Gram Parsons and Nudie Cohen
I’m amazed: who’d a thunk it? CMT, or Country Music Television, has a website, and featured in it is a tribute to one of my old heroes, Gram Parsons.
I think the argument can easily be made that Gram Parsons was to country-rock what Hank Williams was to mainstream country. Each simultaneously catapulted a musical genre light years ahead of what it had been, and each left a romantic image of a brilliant but doomed wastrel country poet who died young. Hank was 29 when he succumbed to too much dope and liquor in the back seat of his Cadillac, and Gram was 26 when an overdose of dope and liquor claimed his young life in a motel room in the California desert. [Editorial Director Chet Flippo.]
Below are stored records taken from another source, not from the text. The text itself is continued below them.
{"formula": "Y2VPO8", "sg": "I-4m2", "case": "biaxial ε∥ = -2%, (001) plane", "xc": "GLLB-SC", "computed energy band gap [eV]": 4.9}
{"formula": "LiSe2NbO7", "sg": "Cmcm", "xc": "vdW-DF-cx", "computed energy band gap [eV]": 2.3}
{"formula": "monoclinic barium bismuthate", "sg": "C2/m", "case": "biaxial ε∥ = +2.4%, (010) plane", "xc": "r²SCAN", "computed energy band gap [eV]": 0.2}
{"formula": "InAl2N3", "sg": "P3m1", "case": "-3% strain along the [1-100] axis, no transverse cell relaxation", "xc": "HSE06@PBE", "computed energy band gap [eV]": 1.5}
{"formula": "alpha-silicon nitride", "case": "shear strain of +3.6% between the [0001] and [1-100] directions", "xc": "PBEsol", "computed energy band gap [eV]": 4.4, "lab value": "unstrained Si3N4 (P31c): optical gap 5.6 eV (powder, diffuse reflectance edge)"}
{"formula": "lithium chloride", "sg": "Pm-3m", "xc": "rev-vdW-DF2", "computed energy band gap [eV]": 4.4, "lab value": "LiCl (Fm-3m): band gap 9.4 eV"}
{"formula": "ordered Si0.5Ge0.5", "sg": "Pmma", "case": "biaxial ε∥ = -2%, (010) plane", "xc": "HSE06", "remark": "doubtful: the step to a band edge, which was taken from another method's bands, may not hold here", "computed energy band gap [eV]": 0.7, "lab value": "Si0.5Ge0.5 (alloy, amorphous): optical gap 1.43 eV (film, hydrogenated a-Si,Ge:H, about 50 at.% Ge, magnetron sputtered, Tauc plot)"}
{"formula": "ordered HgTe0.5S0.5", "sg": "Imma", "xc": "PBE", "computed energy band gap [eV]": 1.6}
{"formula": "LiCuO", "sg": "C2/c", "case": "under 2.5 GPa", "xc": "PBEsol+D3(BJ)", "computed energy band gap [eV]": 0.2}
{"formula": "anti-rutile dititanium nitride", "xc": "r2SCAN+rVV10", "computed energy band gap [eV]": 0.0}
{"formula": "Y3TaO7", "sg": "C2221", "xc": "HSE06@PBE", "computed energy band gap [eV]": 5.5}
{"formula": "Tl3AsS3", "sg": "R3m", "case": "+2% biaxial strain in (11-20), no Poisson relaxation", "xc": "GW (G₀W₀@PBE)", "computed energy band gap [eV]": 1.5}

With the exception of Emmy Lou Harris, Gram has hardly received the respect he deserves from the country music world. Perhaps this article is the turning point. It doesn’t tell any of us Parsons experts anything new, but it DOES tell us that there is a new GP documentary and 3 CD box set due on the shelves June 20, 2006. The 3 CDs are his Reprise recordings.
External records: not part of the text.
Simulation summary

PBEsol ΔSCF on r²SCAN+rVV10 geometries gives a surface Hf atom (bonded to 6 O, and to O of the adsorbate; 1.1 Å below the adsorbate-free surface's top heavy atom) beside intact adsorbed acetylacetone (enol) on bare monoclinic HfO2(001) (coverage 0.95 per nm²) (remark: its lab check passed, but had no case like this; the surface is metastable, as it has a lower form; its calibration, in a metal, may not carry over; at best metastable, as a reacted form is lower; a bond of the surface opens; less sure for a transition metal in a compound) a Hf 4f7/2 core-level binding energy (CLBE, from the surface's pre-adsorption vacuum level, aligned to one measured peak) of 21.90 eV.
r2SCAN meta-GGA gives an O atom (bonded to 1 In and 2 Ga; 3.84 Å from the defect) at interstitial H (charge -1; as a hydroxyl; nearest metals Zn at 2.3 Å, In at 2.6 Å, Zn at 2.9 Å, In at 2.9 Å and Ga at 2.9 Å) in amorphous InGaZnO4 of low density (5.53 g/cm³) (remark: not checked against measurements; a learned potential made the glass; metals trap two of the electrons, and in HSE06 such forms are almost never as stable as charge +1; without the cell's charged background, about 0.2 eV higher per unit of positive charge; with the core hole its sign may differ) an initial-state contribution to the O 1s binding energy shift from the average over O atoms in the defect-free film of 1.03 eV and a ΔEB(O 1s, initial state) with respect to the same site in the defect-free cell of 0.28 eV.
r²SCAN+rVV10 gives the etch step (*O)SiF3 + CHF3(g) → *OCHF2 + SiF4(g) (CHF3 breaking the last Si-O back bond; once the site has reacted with 2 HF) on α-cristobalite SiO2(101) surface with 4.9 single silanols/nm² (1.63 nm² surface cell) a slab HOMO energy vs. vacuum after reaction, with any gas-phase product removed of -8.16 eV, a vacuum-referenced energy of the slab's lowest unoccupied state after reaction and desorption of any volatile product of -1.49 eV and a Δμ⊥ per cell (outward positive, post-step minus pre-step surface, any gas product gone) of 0.07 e Å.
rev-vdW-DF2 predicts that the loss of one Cl atom from adsorbed MoCl2 to the Mo(111) surface, leaving MoCl* and Cl* has a length of the breaking Mo-Cl bond in the transition state of 3.09 Å, a TS imaginary mode frequency with a frozen slab (absolute value) of 61 1/cm, a total net Bader charge of the adsorbed species in the TS geometry of -0.99 e and a zero-point vibrational energy correction to the forward reaction barrier of -0.01 eV.
harmonic transition-state theory on RPBE//rev-vdW-DF2 gives the reaction Ru(CH2CHCHCH2)(PhEt)* + O* → Ru(PhEt)* + CH2CHCHCH2O* on Ru(0001) (PhEt: ethylbenzene) (remark: only an estimate, as no saddle converged) a log10 of the site-normalized forward rate constant in s⁻¹ at unit coverages, 200 °C of -9.1, a log10 of the site-normalized forward rate constant in s⁻¹ at unit coverages, 300 °C of -5.2, a log10 of the site-normalized forward rate constant in s⁻¹ at unit coverages, 400 °C of -2.5 and a log10(k_rev/s⁻¹) at 300 °C, per site at unit coverages of -8.9.
PBEsol ΔSCF on r²SCAN geometries gives the boron-sodium pair (B_Si–Na_i) in silicon-I (charge 0, atom: Si with 1 B at 2.18 Å, 3 Si at 2.36 to 2.49 Å and 1 Na at 2.67 Å, 2.2 Å from the defect) (remark: such values missed their lab check; one k-point can split like atoms by about 0.3 eV; the frozen core may make Si's shifts 10 to 20% too large) a Si 2p binding energy shift with respect to the pristine bulk of 0.08 eV.
ωB97M-V//ωB97X-D3(BJ) gives the gas-phase dissociative ionization e⁻ + AcOtBu → CH3C(O)OC(CH3)2⁺ + CH3 + 2 e⁻ (parent molecule: tert-butyl acetate) a thermodynamic threshold energy at 0 K of 9.94 eV.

Who knows? Perhaps now they will come to their senses about k d lang as one of the greatest country artists ever. (She didn’t have the patience or artistic sloth to stay and wait for approval and moved on.) I heard k d with the LA Philharmonic two summers ago. She is at a new level. She has always been a great performer, but she has matured into a great artist. I can’t help but think that her passion for Buddhism has centered her into a new level. I anxiously await her next project.